Mark Bixley, Todd Ballance, and Shaun Moloney with the restored personnel carrier. Photo / Paul Taylor
Hours of work went into restoring an M113 Armoured Personnel Carrier ahead of the Hastings Anzac parade on Sunday.
The APC was dedicated to the family of a New Zealand Armoured Corps officer after a chance encounter on social media.
When Mark Bixley was browsing a social media group, he knew he recognised the M113 Armoured Personnel vehicle in a picture which was shared.
He shared a photo he had found of a man in the same vehicle. The man in the photo turned out to be Julian "Snow" Ballance – the father of Todd Ballance who had shared the original image.
Bixley – who served 12 and a half years in the New Zealand Army Territorials as driver and commander and trained in the M113A1 Armoured Personnel Carrier - had been working with Shaun Moloney to restore an M113 Armoured Personnel vehicle and was looking at making it a tribute to those who served in Vietnam.
As it is the same type of vehicle that Julian Ballance – the first New Zealand Armoured Corps officer to be sent to South Vietnam – drove, Bixley asked for Todd Ballance's blessing to paint it to represent his father's vehicle.
"Vietnam vets in the past were not given the full recognition they deserved when they returned home and we think this is a great way to recognise at least one of them," Bixley said.
Moloney has been restoring military vehicles for quite a few years and has been involved in ceremonial Anzac Day duties for about 20 years.
The vehicle is on loan from the National Army Museum and Moloney said it has been a "five-year journey" to get a vehicle of this kind back to Hastings.

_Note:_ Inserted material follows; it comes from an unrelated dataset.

Machine-learning estimates for known or invented materials (not simulated directly).

Calculations on the (10-2) surface of C18H15N3O (P21) (from the bulk band edges) with ML-DFT-r2SCAN yield an ionisation energy of 5.30 eV. Calculations on a (110)-oriented RhGa8In2HfLa3 surface (P-43m) with ML-DFT-r2SCAN yield a work function Φ of 3.63 eV. Calculations on AlGaYNdO6 (P-1) with ML-DFT-r2SCAN (remark: 4f levels left out) yield an estimated Eg of 5.56 eV. With ML-DFT-r2SCAN, we obtain for PtSrSbO6 (P312) an intraband plasma frequency of 0.74 eV. With ML-r²SCAN with HSE06 band edges, we obtain for the point defect Pt_Zn in Te2ZnSnSe4 (Pmn2_1) (growth conditions most conducive to defect formation) (remark: further charges may be stable) a defect formation enthalpy with the Fermi energy at midgap of 1.13 eV. With ML-PBE0, we obtain for Hf2Ba3O7 (I4/mmm) an ion-clamped dielectric constant of 3.91. With ML-DFT-r2SCAN, we obtain for a (110)-oriented RhTaHf2 surface (P4/mmm) a work function Φ of 4.23 eV. With ML-r²SCAN with HSE06's shift, we obtain for glassy Se-Ge (18 at.% Ge, balance Se) (remark: a learned potential made the glass; this method failed a lab check) an estimated Tauc band gap of 1.70 eV. Calculations on largely disordered BeIr deposited on amorphous HfO2, with 7 interfacial O atoms per nm² with ML-DFT-r2SCAN (remark: a learned potential made the glass) yield a work per unit area to separate the interface without relaxation of 3.61 J/m². Calculations on Au2Mo (P6_222) with ML-DFT-r2SCAN yield a B0 of 191 GPa. Calculations on the point defect Sb_Ge in CdAg2GeTe3Se (Cm) (growth conditions most conducive to defect formation) with ML-r²SCAN+rVV10 with HSE06 band edges (remark: further charges may be stable) yield a defect formation enthalpy with the Fermi energy at midgap of 0.92 eV. With ML-DFT-HSE06, we obtain for Zn2Tl3F7 (I4/mmm) an estimated Eg of 4.80 eV.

Restoration work involved replacing track and track pads, unseizing all locking devices, making the crew commanders stand, sorting gauge issues, painting and adding new stencils, replacing road wheels and checking/replacing bearings in all wheel stations.
Moloney completes and pays for this work and Bixley has been assisting where he can and providing his knowledge of the vehicle.
Bixley enjoyed getting in the driver's seat again after 20 years and found "it all sort of came straight back to me".
The vehicle was part of the Hastings Dawn Service and Ballance sat in the turret as guest of honour in his father's place.
It was then also part of the Maraekakaho service and will remain there on display with Moloney's other military vehicles.